## REQUIRED ACTION
Wherever the string "theoretical" appears in a line of the listing below, report that line.

## SUPPLIED MATERIAL

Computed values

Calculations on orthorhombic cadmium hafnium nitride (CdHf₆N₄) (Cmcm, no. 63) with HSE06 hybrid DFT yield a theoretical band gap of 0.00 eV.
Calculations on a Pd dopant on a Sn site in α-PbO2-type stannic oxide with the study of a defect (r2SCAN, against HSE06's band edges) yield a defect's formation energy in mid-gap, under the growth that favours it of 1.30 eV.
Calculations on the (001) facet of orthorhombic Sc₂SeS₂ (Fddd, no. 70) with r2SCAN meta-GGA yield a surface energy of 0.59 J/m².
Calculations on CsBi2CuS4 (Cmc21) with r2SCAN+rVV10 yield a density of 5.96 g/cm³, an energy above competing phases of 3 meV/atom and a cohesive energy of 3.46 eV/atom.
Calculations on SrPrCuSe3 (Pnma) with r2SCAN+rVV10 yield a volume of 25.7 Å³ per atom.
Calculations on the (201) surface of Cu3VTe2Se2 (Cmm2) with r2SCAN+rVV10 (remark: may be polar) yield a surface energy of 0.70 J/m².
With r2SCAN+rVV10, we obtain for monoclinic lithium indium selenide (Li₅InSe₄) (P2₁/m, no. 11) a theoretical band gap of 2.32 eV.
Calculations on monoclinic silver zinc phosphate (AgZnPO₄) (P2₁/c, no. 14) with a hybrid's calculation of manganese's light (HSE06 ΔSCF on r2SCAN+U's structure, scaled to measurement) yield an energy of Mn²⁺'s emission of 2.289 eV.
==
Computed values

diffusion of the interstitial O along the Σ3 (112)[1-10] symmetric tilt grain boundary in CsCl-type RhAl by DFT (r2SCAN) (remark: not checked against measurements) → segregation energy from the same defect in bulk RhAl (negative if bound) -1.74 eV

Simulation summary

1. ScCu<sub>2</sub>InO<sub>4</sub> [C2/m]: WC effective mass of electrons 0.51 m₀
--
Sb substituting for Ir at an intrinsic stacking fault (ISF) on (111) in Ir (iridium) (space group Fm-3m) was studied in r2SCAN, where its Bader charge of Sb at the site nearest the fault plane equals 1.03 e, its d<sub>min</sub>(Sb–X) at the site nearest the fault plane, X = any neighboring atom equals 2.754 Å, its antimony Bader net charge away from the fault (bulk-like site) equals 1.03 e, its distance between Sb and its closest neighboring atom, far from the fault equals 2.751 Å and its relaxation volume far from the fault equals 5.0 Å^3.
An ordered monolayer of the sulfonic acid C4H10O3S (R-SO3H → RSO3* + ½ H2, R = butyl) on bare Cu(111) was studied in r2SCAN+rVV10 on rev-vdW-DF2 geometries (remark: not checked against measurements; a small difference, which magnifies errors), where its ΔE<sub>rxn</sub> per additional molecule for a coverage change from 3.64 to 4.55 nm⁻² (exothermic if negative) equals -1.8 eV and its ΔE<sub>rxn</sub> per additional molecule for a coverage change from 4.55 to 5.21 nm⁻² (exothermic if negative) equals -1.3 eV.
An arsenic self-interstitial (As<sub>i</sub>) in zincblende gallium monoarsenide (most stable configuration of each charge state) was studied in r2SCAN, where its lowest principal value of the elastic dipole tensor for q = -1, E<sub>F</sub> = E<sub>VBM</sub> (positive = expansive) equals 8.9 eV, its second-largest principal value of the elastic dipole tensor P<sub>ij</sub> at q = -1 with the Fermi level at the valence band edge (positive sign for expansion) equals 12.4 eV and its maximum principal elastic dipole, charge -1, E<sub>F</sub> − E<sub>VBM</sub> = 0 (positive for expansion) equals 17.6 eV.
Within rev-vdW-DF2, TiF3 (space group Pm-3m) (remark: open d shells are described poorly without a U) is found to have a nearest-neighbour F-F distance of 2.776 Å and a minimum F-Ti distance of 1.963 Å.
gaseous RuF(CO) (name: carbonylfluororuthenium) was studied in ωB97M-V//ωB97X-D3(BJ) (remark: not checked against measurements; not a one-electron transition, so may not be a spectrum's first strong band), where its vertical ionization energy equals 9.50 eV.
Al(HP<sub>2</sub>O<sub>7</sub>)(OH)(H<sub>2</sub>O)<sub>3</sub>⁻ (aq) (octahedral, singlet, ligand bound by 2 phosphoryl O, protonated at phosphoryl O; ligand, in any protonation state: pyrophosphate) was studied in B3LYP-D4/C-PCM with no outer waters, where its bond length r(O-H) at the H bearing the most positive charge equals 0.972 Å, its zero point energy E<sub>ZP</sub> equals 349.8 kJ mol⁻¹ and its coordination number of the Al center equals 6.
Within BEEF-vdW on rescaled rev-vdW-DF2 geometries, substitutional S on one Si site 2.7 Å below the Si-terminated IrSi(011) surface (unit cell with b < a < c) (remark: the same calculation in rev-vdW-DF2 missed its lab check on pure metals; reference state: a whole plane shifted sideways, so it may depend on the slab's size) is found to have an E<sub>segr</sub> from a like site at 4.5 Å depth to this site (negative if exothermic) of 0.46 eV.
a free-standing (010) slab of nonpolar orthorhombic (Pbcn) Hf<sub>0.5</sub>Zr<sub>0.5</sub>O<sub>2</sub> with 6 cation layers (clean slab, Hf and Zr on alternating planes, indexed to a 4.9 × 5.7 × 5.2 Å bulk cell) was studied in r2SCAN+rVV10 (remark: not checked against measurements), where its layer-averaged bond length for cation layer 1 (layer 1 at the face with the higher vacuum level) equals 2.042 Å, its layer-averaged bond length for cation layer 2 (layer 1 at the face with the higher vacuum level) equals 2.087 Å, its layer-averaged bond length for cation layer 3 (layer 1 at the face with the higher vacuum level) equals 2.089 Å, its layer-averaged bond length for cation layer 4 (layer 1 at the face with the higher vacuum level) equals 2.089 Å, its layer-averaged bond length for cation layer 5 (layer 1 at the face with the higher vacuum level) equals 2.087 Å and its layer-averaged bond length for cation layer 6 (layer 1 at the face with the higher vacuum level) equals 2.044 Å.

## TASK RESULT
Calculations on orthorhombic cadmium hafnium nitride (CdHf₆N₄) (Cmcm, no. 63) with HSE06 hybrid DFT yield a theoretical band gap of 0.00 eV.
With r2SCAN+rVV10, we obtain for monoclinic lithium indium selenide (Li₅InSe₄) (P2₁/m, no. 11) a theoretical band gap of 2.32 eV.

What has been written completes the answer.